Do policies keep women from improving their financial well-being?

Published: 2 Nov, 2022

By Melissa Boyle

Lone parents living in poverty and having low educational attainment is a familiar story, but are policies shaping these outcomes?

According to Onefamily, one in four families in Ireland are one-parent families and 86.4% of these are headed by a mother. The most recent Survey on Income and Living Expenses reports that individuals living in households with one adult and one or more children aged under 18 were most likely to be experiencing enforced deprivation. This group also struggled the most to make ends meet. Why is it that lone parents, who are mainly women, struggle with poverty? Could policies be part of the answer?

A report examining the impact of policy interventions on the at-risk-of-poverty (AROP) rate concluded that increasing female labour market participation could reduce the AROP rate by 2.9 percentage points and over 5 percentage points for children. The report also noted that increased participation rates and hours worked by lone parents had only modest effects on the AROP rate, although this modest result reflects this group's small size in the overall population.

But these results were also based on the assumption that lone parents would work and get paid at similar rates as women with comparable educational qualifications, which are assumed to be minimal among lone parents. Lone parents living in poverty and having low educational attainment is a familiar story, but does policy play a part in shaping these outcomes?

A recent article examined the Debt Relief Notice (DRN) personal insolvency policy and revealed that the policy kept individuals in a state of poverty for several years. Those who wished to gain employment and improve their financial well-being were prevented from doing so by the DRN’s barriers. This policy was implemented to assist over-indebted individuals who are unable to pay anything towards their debts and have a disposable income of no more than €60 per month after allowable outgoings. This debt resolution is for individuals with low income and assets with credit debts such as personal loans and credit cards. To be eligible for a DRN arrangement, the individual’s total debts must not exceed €35,000.

The circumstances of one female lone parent in the report illuminate a barrier to her entering employment arising from her insolvency agreement. Returning to the workforce to improve her financial situation could dissolve her insolvency agreement and require her to resume repaying her creditors. She would also not see much improvement in her financial situation due to the DRN policy stipulation on income increases.

If an individual’s net income increases by more than €400 per month during their DRN’s supervision period, they must hand over 50% of that increase to pay their creditors. Considering the additional expenses that come with a job – transportation costs, childcare and increased rent for those in social housing – it is clear why someone in a DRN arrangement would decide against working.

Three years, which is the maximum for a DRN supervision period, is a long time for an individual to be out of the workforce. Long periods of unemployment can keep individuals in the social welfare system and at risk of falling into over-indebtedness yet again.

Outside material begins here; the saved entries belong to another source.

Computed values

Within r²SCAN+rVV10, Tl2BaSn2S4 (C2/m) is found to have an electron effective mass at 25° from the normal to the bc plane of 0.11 m_e, an electron effective mass at 20° from [10−1] of 3.1 m_e and an electron effective mass along the b axis of 3.1 m_e.
Within r²SCAN, Na3GaP2 (Ibam) is found to have an electron effective mass along c of 0.51 m_e, an electron mass parallel to the a-axis of 0.59 m_e and an electron effective mass along the b axis of 0.66 m_e.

Simulation summary

1. Al3BN4 (Cm, No. 8), (31-3) surface plane: r2SCAN surface energy σ 1.86 J/m2
2. NbW4 (C2/m), (201) surface: r2SCAN surface energy σ 3.69 J/m2
3. Ag2Pd3S (P4_132, No. 213), (111) surface plane, alternate slab termination: r2SCAN surface energy σ 0.96 J/m2
4. SnLi2S3 (C2/c, No. 15), (001) surface plane: r2SCAN+rVV10 surface energy σ 0.59 J/m2
5. V5Si4 (Pnma), (101) surface: r2SCAN surface energy σ 1.95 J/m2
6. Ir3Zr5 (P6_122, No. 178), (0001) surface plane: r2SCAN surface energy σ 1.82 J/m2
7. VNb (Pm-3m, No. 221), (110) surface plane: r2SCAN surface energy σ 2.25 J/m2
8. Al27AsP26 (F-43m, No. 216), (110) surface plane: r2SCAN surface energy σ 1.04 J/m2
9. FeY3Ge3 (C2/m, No. 12), (20-1) surface plane: r2SCAN surface energy σ 0.98 J/m2
10. Na2BaGeO4 (P213), (100) surface: r2SCAN (remark: perhaps lowered by a distortion) surface energy σ 0.54 J/m2
11. Fe7GaP8O32 (P1, No. 1), (10-2) surface plane: r2SCAN+U surface energy σ 0.50 J/m2
12. SnMgSr (Pnma, No. 62), (100) surface plane: r2SCAN surface energy σ 0.72 J/m2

monoclinic (P21/c) Hf0.5Zr0.5O2 with Ba on 3.12% of the cation sites and compensating vacancies on 1.56% of the O sites (clamped to the polar phase's (001) plane at +2% biaxial strain, in its own lowest orientation, one quasi-random Zr16Hf15BaO63 cell) was studied in r2SCAN+rVV10, where its ⟨Z*⟩ of Ba equals 2.89 e, its ⟨Z*⟩ of Hf equals 5.18 e, its ⟨Z*⟩ of Zr equals 5.24 e and its ⟨Z*⟩ of O equals -2.61 e.
Within r2SCAN+rVV10, barium-doped ZrO2 in the polar Pca2_1 phase, Ba on 9.38% of cation sites with compensating V_O on 4.69% of O sites (zero external stress, random alloy modelled by one Zr29Ba3O61 SQS) (remark: the polar phase is strongly distorted) is found to have a ⟨Z*⟩ of Ba of 2.88 e, a ⟨Z*⟩ of Zr of 5.31 e and a ⟨Z*⟩ of O of -2.66 e.
Within r2SCAN+rVV10, barium-doped ZrO2 in the polar Pca2_1 phase, Ba on 6.25% of cation sites with compensating V_O on 3.12% of O sites ((111)-oriented film at +2% biaxial strain, single Zr30Ba2O62 special quasirandom structure) (remark: the polar phase is strongly distorted) is found to have a ⟨Z*⟩ of Ba of 2.82 e, a ⟨Z*⟩ of Zr of 5.34 e and a ⟨Z*⟩ of O of -2.67 e.
Within r2SCAN+rVV10, Ba-doped, O-deficient tetragonal ZrO2 (P42/nmc) with Ba on 3.12% of cation sites and compensating vacancies on 1.56% of O sites (film constrained in plane to the (111) net of the polar phase, biaxially strained by +1%, own lowest-energy orientation, alloy modeled by one Zr31BaO63 SQS) (remark: the tetragonal cell is distorted, and is tetragonal only on average) is found to have a ⟨Z*⟩ of Ba of 2.78 e, a ⟨Z*⟩ of Zr of 5.39 e and a ⟨Z*⟩ of O of -2.70 e.
Ba-doped, O-deficient tetragonal Hf0.5Zr0.5O2 (P42/nmc) with Ba on 6.25% of cation sites and compensating vacancies on 3.12% of O sites (zero external stress, random alloy modelled by one Hf15Zr15Ba2O62 SQS) was studied in r2SCAN+rVV10 (remark: the tetragonal cell is distorted, and is tetragonal only on average), where its ⟨Z*⟩ of Ba equals 2.84 e, its ⟨Z*⟩ of Hf equals 5.23 e, its ⟨Z*⟩ of Zr equals 5.33 e and its ⟨Z*⟩ of O equals -2.65 e.
Within r2SCAN+rVV10, Ba-doped, O-deficient tetragonal HfO2 (P42/nmc) with Ba on 3.12% of cation sites and compensating vacancies on 1.56% of O sites (film constrained in plane to the (111) net of the polar phase, biaxially strained by +1%, own lowest-energy orientation, alloy modeled by one Hf31BaO63 SQS) (remark: the tetragonal cell is distorted, and is tetragonal only on average) is found to have a ⟨Z*⟩ of Ba of 2.78 e, a ⟨Z*⟩ of Hf of 5.23 e and a ⟨Z*⟩ of O of -2.62 e.
Within r2SCAN+rVV10, polar orthorhombic (Pca21) ZrO2 with Ba on 3.12% of the cation sites and compensating vacancies on 1.56% of the O sites (stress-free, one quasi-random Zr31BaO63 cell) is found to have a ⟨Z*⟩ of Ba of 2.86 e, a ⟨Z*⟩ of Zr of 5.35 e and a ⟨Z*⟩ of O of -2.68 e.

First-principles data

Calculations on wurtzite InP [P63mc] (-0.8% uniaxial strain along [11-20]) with r²SCAN yield an energy relative to the unstrained cell of 0.481 meV/atom and a uniaxial stress, positive in tension of -0.752 GPa.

The DRN policy can deter people from seeking economic improvement and therefore

DRN arrangements can actually incentivise individuals not to pursue upward mobility through employment. This impacts not just the person who is undertaking the DRN arrangement, but also their children and future generations. These impacts extend beyond financial status and affect educational and occupational attainment as well as health outcomes. According to the OECD, it can take four or five generations for low-income families to achieve an average income.

Inadequate childcare policies can also keep struggling families in poverty. The high cost of childcare is one factor driving many mothers to step back from working outside the home. While the Government has introduced the National Childcare Scheme to help families with childcare, many still struggle due to the lack of affordable childcare options. Even with government assistance, privately owned childcare in Ireland is too expensive for parents with low incomes.

The Central Statistics Office (CSO) recently updated its research paper on inflation broken down by various household characteristics. Lower-income households are experiencing inflation at 10.3%, compared with 8.2% for the highest-income households. The lack of affordable childcare centres will unfortunately prevent many women from returning to the workforce and building financial resilience against rising inflation.

These are just two policies that could impact the economic positions of those living in consistent poverty. Policymakers need to examine policies specifically targeted at, or with the potential to affect, lone parents through a gender lens. This simple exercise would reveal any policy contradictions like the one in the DRN insolvency policy, which was meant to return individuals to economic activity but may actually keep them in a state of poverty.

Policymakers need to encourage a return to employment, not inhibit it. Stronger synergies between government departments will prevent conflicting policies and ensure they work cohesively towards improving the financial well-being of those dealing with consistent poverty.